Body language is a very important dimension to understand others. Currently, the visually challenged are deprived of this important aspect. The idea of this hack is leverage technology to determine one important aspect of body language which is "facial expression", and using it to determine the human emotion. This emotion is conveyed to the visually challenged person via a medium (like voice) they can understand.
What it does
We have built a multimedia app that will recognize face expression and determine the emotions of the person(s) over video chat. The emotions inferred are - happy, sad, anger and neutral - and this is conveyed to the visually challenged person as an augmented voice.
How it will be built
In this hack, we use several open source components for multimedia chat, computer vision and machine learning.

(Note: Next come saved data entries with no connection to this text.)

We ran r2SCAN+rVV10 on glassy Ag10Ge20Te20Se50 (at.%) (remark: a learned potential made the glass) and found that its mass density is 5.192 g/cm³, its modulus of elasticity in tension is 23.0 GPa, its mean coordination number is 2.95, its average nearest-neighbor bond length is 2.553 angstrom and its per-atom formation energy is -0.0725 eV per atom.

When amorphous Zn58Ge23W19 oxide is calculated with r2SCAN+rVV10 (remark: a learned potential made the glass), the mass density is 5.664 g/cm³, the modulus of elasticity in tension is 71.6 GPa, the cation coordination number (mean) is 4.48, the average nearest-neighbor bond length is 1.904 angstrom and the per-atom formation energy is -1.83 eV per atom.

Simulation summary

When Cu2CSe3 (Cmc21) is calculated with r2SCAN+rVV10, the volume is 18.4 Å³/atom. We ran r2SCAN meta-GGA on ScAlCO (R$\bar{3}$m) and found that its volume is 11.6 Å³/atom. Experimentally, ScAlCO (R-3m) has a volume of 11.55 Å³/atom (293 K, diffraction). When Zr$_{2}$SiN$_{4}$ (Cmmm) is calculated with r2SCAN meta-GGA, the volume is 11.9 Å³/atom. When Ca$_{2}$Fe$_{3}$RuSi$_{4}$ (P1) is calculated with r2SCAN meta-GGA, the volume is 16.1 Å³/atom. We ran r2SCAN meta-GGA on Mn2AlGe2 (P4/nmm) and found that its volume is 15.6 Å³/atom. We ran r2SCAN meta-GGA on BaCrHfO6 (P-421m) and found that its volume is 15.4 Å³/atom. When CaNbO3F (Pna21) is calculated with HSE06 hybrid DFT, the volume is 13.0 Å³/atom. We ran HSE06 hybrid DFT on LaAl$_{25}$O$_{38}$ (P$\bar{6}$m2) and found that its volume is 9.2 Å³/atom.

Q: What does r2SCAN+rVV10 give for trigonal Ca$_3$P$_2$ (P$\bar{3}$m1, No. 164)?
A: The volume per atom is 26.1 Å3/atom.

Q: What does DFT-r2SCAN give for tetragonal CaTiVIr$_2$ (I$\bar{4}$m2, No. 119)?
A: The volume per atom is 18.7 Å3/atom.

Q: What does DFT-r2SCAN give for cubic Ta$_4$Pt$_2$C (Fd$\bar{3}$m, No. 227)?
A: The volume per atom is 15.4 Å3/atom.

Task: estimate the DFT-r2SCAN result for tetragonal HfRu$_4$Zn$_2$Ge (P4/mmm, No. 123).
Answer: volume per atom 14.2 Å3/atom

Q: What does DFT-r2SCAN give for tetragonal CaRhN (P4/mmm, No. 123)?
A: The volume per atom is 16.1 Å3/atom.

Q: What does DFT-r2SCAN give for monoclinic Au$_4$InAl (C2/m, No. 12)?
A: The volume per atom is 17.9 Å3/atom.

Task: estimate the DFT-r2SCAN result for cubic NiRhCuAl (F$\bar{4}$3m, No. 216).
Answer: volume per atom 12.2 Å3/atom

Q: What does DFT-r2SCAN give for tetragonal Co$_2$ZnGa (I4/mmm, No. 139)?
A: The volume per atom is 11.7 Å3/atom.

Task: estimate the r2SCAN+rVV10 result for monoclinic CsKVS$_3$ (C2/m, No. 12).
Answer: volume per atom 29.7 Å3/atom

Q: What does DFT-r2SCAN give for monoclinic Sc$_6$CN$_2$S$_3$ (C2/m, No. 12)?
A: The volume per atom is 14.6 Å3/atom.

Task: estimate the DFT-r2SCAN result for tetragonal Sr$_2$CuZn$_7$ (P$\bar{4}$m2, No. 115).
Answer: volume per atom 19.7 Å3/atom

Task: estimate the DFT-r2SCAN result for orthorhombic Fe$_6$CoPd$_5$ (Immm, No. 71).
Answer: volume per atom 13.4 Å3/atom

Q: What does DFT-r2SCAN give for tetragonal Hf$_2$Pd$_9$Pt (P4/mmm, No. 123)?
A: The volume per atom is 15.6 Å3/atom.

Q: What does DFT-r2SCAN give for orthorhombic YSc$_2$Ir (Pnma, No. 62)?
A: The volume per atom is 23.2 Å3/atom.

Task: estimate the DFT-r2SCAN result for tetragonal Ca$_2$PtAu$_3$Sn$_4$ (P$\bar{4}$m2, No. 115).
Answer: volume per atom 23.8 Å3/atom

Q: What does r2SCAN+U give for triclinic BaHoFe$_4$O$_7$ (P1, No. 1)?
A: The volume per atom is 13.8 Å3/atom.

Task: estimate the r2SCAN+U result for ZnNiCoF6 (P-31c).
Answer: volume per atom 11.2 Å3/atom

Task: estimate the DFT-r2SCAN result for paulmooreite (Pb$_2$As$_2$O$_5$).
Answer: volume per atom 17.8 Å3/atom
Experimentally, it has a volume of 17.26 Å³/atom (diffraction).

Q: What does r2SCAN+rVV10 give for monoclinic CaNb$_2$F$_{12}$ (C2, No. 5)?
A: The volume per atom is 14.2 Å3/atom.

Task: estimate the DFT-r2SCAN result for tetragonal YMnFeB$_2$ (I$\bar{4}$m2, No. 119).
Answer: volume per atom 12.3 Å3/atom

Task: estimate the r2SCAN+rVV10 result for triclinic C$_{16}$H$_{12}$CdN$_{10}$S$_2$ (P$\bar{1}$, No. 2).
Answer: volume per atom 11.4 Å3/atom
Experiment gives it a volume of 12.01 Å³/atom (294 K, diffraction).

Task: estimate the r2SCAN+rVV10 result for monoclinic RbNaAgBi (P2$_1$/m, No. 11).
Answer: volume per atom 32.2 Å3/atom

Task: estimate the DFT-r2SCAN result for orthorhombic Cu$_5$ZnGaAl$_2$ (Cmc2$_1$, No. 36).
Answer: volume per atom 13.5 Å3/atom

Q: What does DFT-r2SCAN give for monoclinic Ca$_2$RhGa$_6$ (C2/m, No. 12)?
A: The volume per atom is 18.7 Å3/atom.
Q: What does Boltzmann equation in PET-MAD, on a structure that the potential relaxed and DFT didn't give for AgVTeO6 [Pna21] (temperature: 300)?
A: The wave-like tunneling fraction of κL at 300 K from the Boltzmann transport equation with a machine learning potential is 31.67 %, the Γ_4ph/Γ_total of heat-carrying modes (300 K, BTE, ML potential) is 10.0 %, the mean free path above which phonons carry half of the heat at 300 K (Boltzmann transport, machine-learned potential) is 4.1 nm, the phonon thermal conductivity along a at 300 K from the BTE with MLIP force constants is 2.04 W/mK, the MLIP-based phonon thermal conductivity in the b direction at 300 K from Boltzmann transport theory is 1.92 W/mK and the lattice contribution to the c-axis thermal conductivity at 300 K from Boltzmann transport theory with a machine learning potential (MLP) is 3.23 W/mK.

Task: estimate the Boltzmann equation in PET-MAD, on a structure that the potential relaxed and DFT didn't result for GaO (gallium monoxide) [Cmc2₁] (temperature: 300).
Answer: wave-like tunneling fraction of κL at 300 K from the Boltzmann transport equation with a machine learning potential 1.03 %, Γ_4ph/Γ_total of heat-carrying modes (300 K, BTE, ML potential) 12.3 %, mean free path above which phonons carry half of the heat at 300 K (Boltzmann transport, machine-learned potential) 69.1 nm, phonon thermal conductivity along a at 300 K from the BTE with MLIP force constants 12.41 W/mK, MLIP-based phonon thermal conductivity in the b direction at 300 K from Boltzmann transport theory 18.95 W/mK and lattice contribution to the c-axis thermal conductivity at 300 K from Boltzmann transport theory with a machine learning potential (MLP) 19.38 W/mK

Q: What does Boltzmann equation in PET-MAD, on a structure that the potential relaxed and DFT didn't give for Ba1 K1 Sb1 [P6₃/mmc] (temperature: 300)?
A: The wave-like tunneling fraction of κL at 300 K from the Boltzmann transport equation with a machine learning potential is 11.11 %, the Γ_4ph/Γ_total of heat-carrying modes (300 K, BTE, ML potential) is 14.4 %, the mean free path above which phonons carry half of the heat at 300 K (Boltzmann transport, machine-learned potential) is 8.3 nm, the phonon thermal conductivity along a at 300 K from the BTE with MLIP force constants is 0.92 W/mK, the MLIP-based phonon thermal conductivity in the b direction at 300 K from Boltzmann transport theory is 0.92 W/mK and the lattice contribution to the c-axis thermal conductivity at 300 K from Boltzmann transport theory with a machine learning potential (MLP) is 1.14 W/mK.

Q: What does Boltzmann equation in PET-OMat, on a structure that the potential relaxed and DFT didn't give for CuTa2O6 [P21/c] (temperature: 300)?
A: The wave-like tunneling fraction of κL at 300 K from the Boltzmann transport equation with a machine learning potential is 15.81 %, the Γ_4ph/Γ_total of heat-carrying modes (300 K, BTE, ML potential) is 9.4 %, the mean free path above which phonons carry half of the heat at 300 K (Boltzmann transport, machine-learned potential) is 13.1 nm, the phonon thermal conductivity along a at 300 K from the BTE with MLIP force constants is 3.51 W/mK, the MLIP-based phonon thermal conductivity in the b direction at 300 K from Boltzmann transport theory is 3.75 W/mK and the lattice contribution to the c-axis thermal conductivity at 300 K from Boltzmann transport theory with a machine learning potential (MLP) is 3.17 W/mK.

Q: What does Boltzmann equation in PET-MAD, on a structure that the potential relaxed and DFT didn't give for Cs2 Te4 Zn3 [Ibam] (temperature: 300)?
A: The wave-like tunneling fraction of κL at 300 K from the Boltzmann transport equation with a machine learning potential is 19.00 %, the Γ_4ph/Γ_total of heat-carrying modes (300 K, BTE, ML potential) is 15.0 %, the mean free path above which phonons carry half of the heat at 300 K (Boltzmann transport, machine-learned potential) is 9.8 nm, the phonon thermal conductivity along a at 300 K from the BTE with MLIP force constants is 0.79 W/mK, the MLIP-based phonon thermal conductivity in the b direction at 300 K from Boltzmann transport theory is 0.76 W/mK and the lattice contribution to the c-axis thermal conductivity at 300 K from Boltzmann transport theory with a machine learning potential (MLP) is 0.50 W/mK.

Q: What does Boltzmann equation in PET-MAD, on a structure that the potential relaxed and DFT didn't give for Bi2 Hg2 Sr1 [I4₁/amd] (temperature: 300)?
A: The wave-like tunneling fraction of κL at 300 K from the Boltzmann transport equation with a machine learning potential is 14.88 %, the Γ_4ph/Γ_total of heat-carrying modes (300 K, BTE, ML potential) is 21.1 %, the mean free path above which phonons carry half of the heat at 300 K (Boltzmann transport, machine-learned potential) is 5.2 nm, the phonon thermal conductivity along a at 300 K from the BTE with MLIP force constants is 0.83 W/mK, the MLIP-based phonon thermal conductivity in the b direction at 300 K from Boltzmann transport theory is 0.83 W/mK and the lattice contribution to the c-axis thermal conductivity at 300 K from Boltzmann transport theory with a machine learning potential (MLP) is 0.29 W/mK.

Q: What does Boltzmann equation in PET-MAD, on a structure that the potential relaxed and DFT didn't give for Ca1 O6 Si1 Te1 [P312] (temperature: 300)?
A: The wave-like tunneling fraction of κL at 300 K from the Boltzmann transport equation with a machine learning potential is 1.18 %, the Γ_4ph/Γ_total of heat-carrying modes (300 K, BTE, ML potential) is 2.9 %, the mean free path above which phonons carry half of the heat at 300 K (Boltzmann transport, machine-learned potential) is 47.5 nm, the phonon thermal conductivity along a at 300 K from the BTE with MLIP force constants is 17.65 W/mK, the MLIP-based phonon thermal conductivity in the b direction at 300 K from Boltzmann transport theory is 17.65 W/mK and the lattice contribution to the c-axis thermal conductivity at 300 K from Boltzmann transport theory with a machine learning potential (MLP) is 6.78 W/mK.

Task: estimate the Boltzmann equation in PET-MAD, on a structure that the potential relaxed and DFT didn't result for Al6 Fe8 Os1 Si9 [P1̄] (temperature: 300).
Answer: wave-like tunneling fraction of κL at 300 K from the Boltzmann transport equation with a machine learning potential 11.00 %, Γ_4ph/Γ_total of heat-carrying modes (300 K, BTE, ML potential) 4.0 %, mean free path above which phonons carry half of the heat at 300 K (Boltzmann transport, machine-learned potential) 38.3 nm, phonon thermal conductivity along a at 300 K from the BTE with MLIP force constants 6.09 W/mK, MLIP-based phonon thermal conductivity in the b direction at 300 K from Boltzmann transport theory 4.96 W/mK and lattice contribution to the c-axis thermal conductivity at 300 K from Boltzmann transport theory with a machine learning potential (MLP) 5.33 W/mK

Q: What does Boltzmann equation in PET-MAD, on a structure that the potential relaxed and DFT didn't give for O5 Ti1 W1 [C2/m] (temperature: 300)?
A: The wave-like tunneling fraction of κL at 300 K from the Boltzmann transport equation with a machine learning potential is 8.41 %, the Γ_4ph/Γ_total of heat-carrying modes (300 K, BTE, ML potential) is 8.1 %, the mean free path above which phonons carry half of the heat at 300 K (Boltzmann transport, machine-learned potential) is 18.3 nm, the phonon thermal conductivity along a at 300 K from the BTE with MLIP force constants is 4.07 W/mK, the MLIP-based phonon thermal conductivity in the b direction at 300 K from Boltzmann transport theory is 9.04 W/mK and the lattice contribution to the c-axis thermal conductivity at 300 K from Boltzmann transport theory with a machine learning potential (MLP) is 5.82 W/mK.

Task: estimate the Boltzmann equation in PET-MAD, on a structure that the potential relaxed and DFT didn't result for Y4Bi3O6F9 [Pc] (temperature: 300).
Answer: wave-like tunneling fraction of κL at 300 K from the Boltzmann transport equation with a machine learning potential 49.90 %, Γ_4ph/Γ_total of heat-carrying modes (300 K, BTE, ML potential) 8.8 %, mean free path above which phonons carry half of the heat at 300 K (Boltzmann transport, machine-learned potential) 7.3 nm, phonon thermal conductivity along a at 300 K from the BTE with MLIP force constants 1.05 W/mK, MLIP-based phonon thermal conductivity in the b direction at 300 K from Boltzmann transport theory 1.13 W/mK and lattice contribution to the c-axis thermal conductivity at 300 K from Boltzmann transport theory with a machine learning potential (MLP) 1.82 W/mK

Q: What does Boltzmann equation in PET-MAD, on a structure that the potential relaxed and DFT didn't give for Ca1 O2 Pt1 [C2/m] (temperature: 300)?
A: The wave-like tunneling fraction of κL at 300 K from the Boltzmann transport equation with a machine learning potential is 0.63 %, the Γ_4ph/Γ_total of heat-carrying modes (300 K, BTE, ML potential) is 6.7 %, the mean free path above which phonons carry half of the heat at 300 K (Boltzmann transport, machine-learned potential) is 46.7 nm, the phonon thermal conductivity along a at 300 K from the BTE with MLIP force constants is 8.72 W/mK, the MLIP-based phonon thermal conductivity in the b direction at 300 K from Boltzmann transport theory is 40.43 W/mK and the lattice contribution to the c-axis thermal conductivity at 300 K from Boltzmann transport theory with a machine learning potential (MLP) is 10.31 W/mK.

Task: estimate the Boltzmann equation in PET-MAD, on a structure that the potential relaxed and DFT didn't result for As1 Cd1 Cs1 Te3 [Pmn2₁] (temperature: 300).
Answer: wave-like tunneling fraction of κL at 300 K from the Boltzmann transport equation with a machine learning potential 25.59 %, Γ_4ph/Γ_total of heat-carrying modes (300 K, BTE, ML potential) 11.8 %, mean free path above which phonons carry half of the heat at 300 K (Boltzmann transport, machine-learned potential) 23.2 nm, phonon thermal conductivity along a at 300 K from the BTE with MLIP force constants 0.37 W/mK, MLIP-based phonon thermal conductivity in the b direction at 300 K from Boltzmann transport theory 0.35 W/mK and lattice contribution to the c-axis thermal conductivity at 300 K from Boltzmann transport theory with a machine learning potential (MLP) 0.39 W/mK

Task: estimate the Boltzmann equation in PET-MAD, on a structure that the potential relaxed and DFT didn't result for Ca1 Ge1 K5 O8 P1 [P2₁] (temperature: 300).
Answer: wave-like tunneling fraction of κL at 300 K from the Boltzmann transport equation with a machine learning potential 57.67 %, Γ_4ph/Γ_total of heat-carrying modes (300 K, BTE, ML potential) 16.7 %, mean free path above which phonons carry half of the heat at 300 K (Boltzmann transport, machine-learned potential) 3.3 nm, phonon thermal conductivity along a at 300 K from the BTE with MLIP force constants 0.66 W/mK, MLIP-based phonon thermal conductivity in the b direction at 300 K from Boltzmann transport theory 0.93 W/mK and lattice contribution to the c-axis thermal conductivity at 300 K from Boltzmann transport theory with a machine learning potential (MLP) 0.71 W/mK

- Build real time communication capabilities using WebRTC components.
- Build using computer vision libraries, detect faces, extract facial expression. We have used OpenCV in Python.
- Use publicly available data sets with annotated facial expression to build and run the classification algorithms based on neural network. The output of the algorithm will create a marshalled (or pickled) object of facial expression detection.
- Build an app that will fetch each frame from the camera, determine the facial expression and map it to the emotions - happy, sad, anger or neutral, and send it as text to the receiver in peer-to-peer network. For the purpose of the hack, we will create a simple socket connection and periodically sent the emotions as a textual input to the receiver. 5 The receiver app will be built to receive the inferred emotion as textual input and will convey it as an augmented voice.
Challenges we ran into
- Performance of our app, in detecting facial expressing at near real-time. The processing of frames from webcam to determine the facial expression is a resource intensive task. We had to tune this.
- The facial expression may change very soon in real life, we don't want to overwhelm the user with continuously conveying the emotions. We decided to send the emotion only when the user expression changed for a reasonable duration. Determining this duration and ignoring temporal values was a challenge.
Accomplishments that we're proud of
- Hacking again for #InMobi, which is ranked 14th most innovative company in the world.
- Using technology to help people understand other humans, by augmenting emotions in multimedia chat
- Our facial expression detection and thereby inferring emotions is on "live video" feed, unlike other hacks which focus on static images.
- We run this on our laptops with basic configuration and not needing server class machine. ## What we learned Working with severe time constraints, co-ordination and integration is points of failure.
What's next for EmoSense for Visually Impaired
This app can be cheated if we place a high resolution image of the person. Given more time, we would have wanted to augment this with other inputs like reading pulse of the person.